S.C. Rep. Tommy Stringer (R-Greenville) is a good guy … as far as we know, anyway. But his recently unveiled “income tax relief” plan is yet another exercise in pointlessness (which is par for the course among “reform in name only”-minded politicians in the S.C. General Assembly).
According to reporter Adam Beam of The (Columbia, S.C.) State newspaper, Stringer is pushing a plan which would impose a flat 3.75 percent income tax rate on taxable income between $2,850 and $14,500. Anything above $14,500 would still be taxed at 7 percent – which is effectively the highest income tax rate in the entire Southeast (and a major reason our state has to bribe companies to locate here).
The net result of Stringer’s proposed cut? A not-so-whopping $86 in income tax relief for each taxpayer (which is good for a not-so-whopping $80 million reduction in the state’s $23 billion budget).
Don’t get us wrong – we’ll take the $86. But we can’t in good conscience call this proposal “tax relief.” It’s a talking point – nothing more, nothing less. It’s a politician crossing something off a list – not a leader crafting a tax relief plan aimed at stimulating economic growth.
Stringer’s proposal reminds us of S.C. Gov. Nikki Haley’s so-called “income tax relief” plan.
In her FY 2013-14 budget, Haley proposed eliminating the state’s six percent income tax bracket on income between $11,400 and $14,250 and taxing that income at a 5 percent rate instead.

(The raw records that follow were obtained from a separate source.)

Simulation summary

Task: estimate the HSE06 hybrid DFT result for YAuOS in Cmme.
Answer: ρ 7.845 g/cm^3, mean distance to the closest neighbouring atom 2.320 Å, lattice constant a 5.574 Å, b 5.603 Å, lattice constant c 9.053 Å and average distance from the Y site to its 4 nearest neighbors 2.249 Å

Task: estimate the PET-OMAD-S (machine-learned potential) result for GaAl2NP2 in P3m1.
Answer: stiffness matrix element C44 40.62 GPa, isotropic Poisson ratio (VRH) 0.298, H_V (empirical estimate) 7.080 GPa, isotropic aggregate V_P 7.049 km/s, transverse elastic wave velocity in the polycrystal 3.780 km/s and θ_D from elastic constants 490.3 K

Q: What does PET-OMat-S (machine-learned potential) give for CuAl2AsS2 in I-4m2?
A: The bulk modulus K is 75 GPa.

Q: What does DFT (PBEsol) give for Ba2ZrSnN4 in I-4?
A: The average electron effective mass is 0.43 m0.

Task: estimate the DFT (PBEsol) result for TaCu2Zn3 in P4/mmm (remark: without LO-TO splitting).
Answer: ω_max(Γ) 224 cm-1

Q: What does r2SCAN meta-GGA give for Cu2ScAlSe4 in I-42m (biaxial ε_∥ = +1%, (001) plane)?
A: The strain perpendicular to the (001) plane is -1.447 %.

Task: estimate the DFT-LDA result for ScAgS2 in P-3m1.
Answer: bulk modulus K 96 GPa

Q: What does r2SCAN meta-GGA give for CuCdInS3 in Cm (remark: doubtful: the gap is so narrow that the bands may be inverted)?
A: The directional harmonic mean hole mass ⟨1/m_h*⟩⁻¹ is 0.246 m0.

Q: What does HSE06 hybrid DFT give for 1T-HfSe2 in P-3m1?
A: The calculated band gap E_g is 1.15 eV.
Experiment gives it a band gap of 1.24 eV (300 K, transmittance and thermoreflectance).

Task: estimate the GFN1-xTB (tight binding) result for Pb4ZnTeSe4 in I4/m.
Answer: minimum optical phonon frequency ω_min at the Γ point (imaginary modes negative) 41.38 cm-1

Q: What does DFT (PBEsol) give for Pt4Si3Ge5 in P-43m?
A: The cell volume per atom is 17.2 Å3/atom.

Task: estimate the DFT (PBEsol) result for Ti6AgSn2 in P-62m.
Answer: calculated band gap E_g 0.00 eV

Task: estimate the SevenNet-0+D3(BJ) (machine-learned potential) result for Pb3Zr2SnO9 in P3m1.
Answer: bulk modulus K 125 GPa

Q: What does HSE06 hybrid DFT give for Sc2TiN3 in I4/mmm?
A: The DOS near E_F (about ±0.2 eV) is 0.180 states/eV per atom, the G_VRH is 184.7 GPa, the VRH-averaged elastic modulus E is 441.0 GPa, the stiffness matrix element C11 is 482.6 GPa, the stiffness matrix element C12 is 112.8 GPa and the stiffness matrix element C13 is 122.7 GPa.

Q: What does DFT (PBEsol) give for VSe2 in P63/mmc (keeping the VS2 lattice)?
A: The total magnetic moment per atom is 0.18 Bohr magnetons per atom.

Task: estimate the DFT (PBEsol) result for SrPb5Te6 in C2/m (under 3 GPa).
Answer: cell volume per atom 32.0 Å3/atom

Task: estimate the SevenNet-l3i5+D3(BJ) (machine-learned potential) result for Be3Hg2ZnS6 in P3m1 (remark: without LO-TO splitting).
Answer: ω_max(Γ) 637 cm-1

Task: estimate the DFT (PBEsol) result for BaLa2YRu in P4/mmm.
Answer: bulk modulus K 41 GPa

Q: What does r2SCAN meta-GGA give for Pd2CuAl in I4/mmm?
A: The ρ_0λ within the basal plane is 14.15 10⁻¹⁶ Ω m² and the out-of-plane (c-axis) ρλ product is 6.923 10⁻¹⁶ Ω m².

Task: estimate the r2SCAN meta-GGA result for SnSi4Ge2C in Cm (biaxial ε_∥ = -3%, (001) plane) (remark: doubtful).
Answer: total energy per atom referenced to zero strain 16.00 meV per atom

Q: What does r2SCAN meta-GGA give for Cs2K2ZnSb2 in R-3m?
A: The directional harmonic mean hole mass ⟨1/m_h*⟩⁻¹ is 1.537 m0.

Task: estimate the DFT (PBEsol) result for LiCd2InTeSe3 in Cm (remark: doubtful).
Answer: static dielectric constant 10.3

Q: What does HSE06 hybrid DFT give for Nb2MoAl9 in Fmmm?
A: The ΔE_f is -0.45 eV per atom.

Task: estimate the DFT-LDA result for ordered AlAs0.5Sb0.5 in P3m1.
Answer: ΔE_f -0.27 eV per atom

The result would save the average filer $29 in 2014 – or much less than the puny $80-100 in income tax relief she proposed in her FY 2012-13 budget. Of course Haley didn’t actually commit to this infinitesimally small “cut” – she put it on a “wish list” in the event surplus revenue was available.
In other words despite her publicly stated preference for eliminating the income tax, her proposal would barely lay a glove on it – and then only if there is “surplus revenue” available to pay for it.
These “Republicans” need to stop dipping their toes in the water and dive into substantive income tax reductions aimed at stimulating job growth, attracting (as opposed to bribing) capital investment and raising income levels.
After all when it comes to tax relief, “size matters.”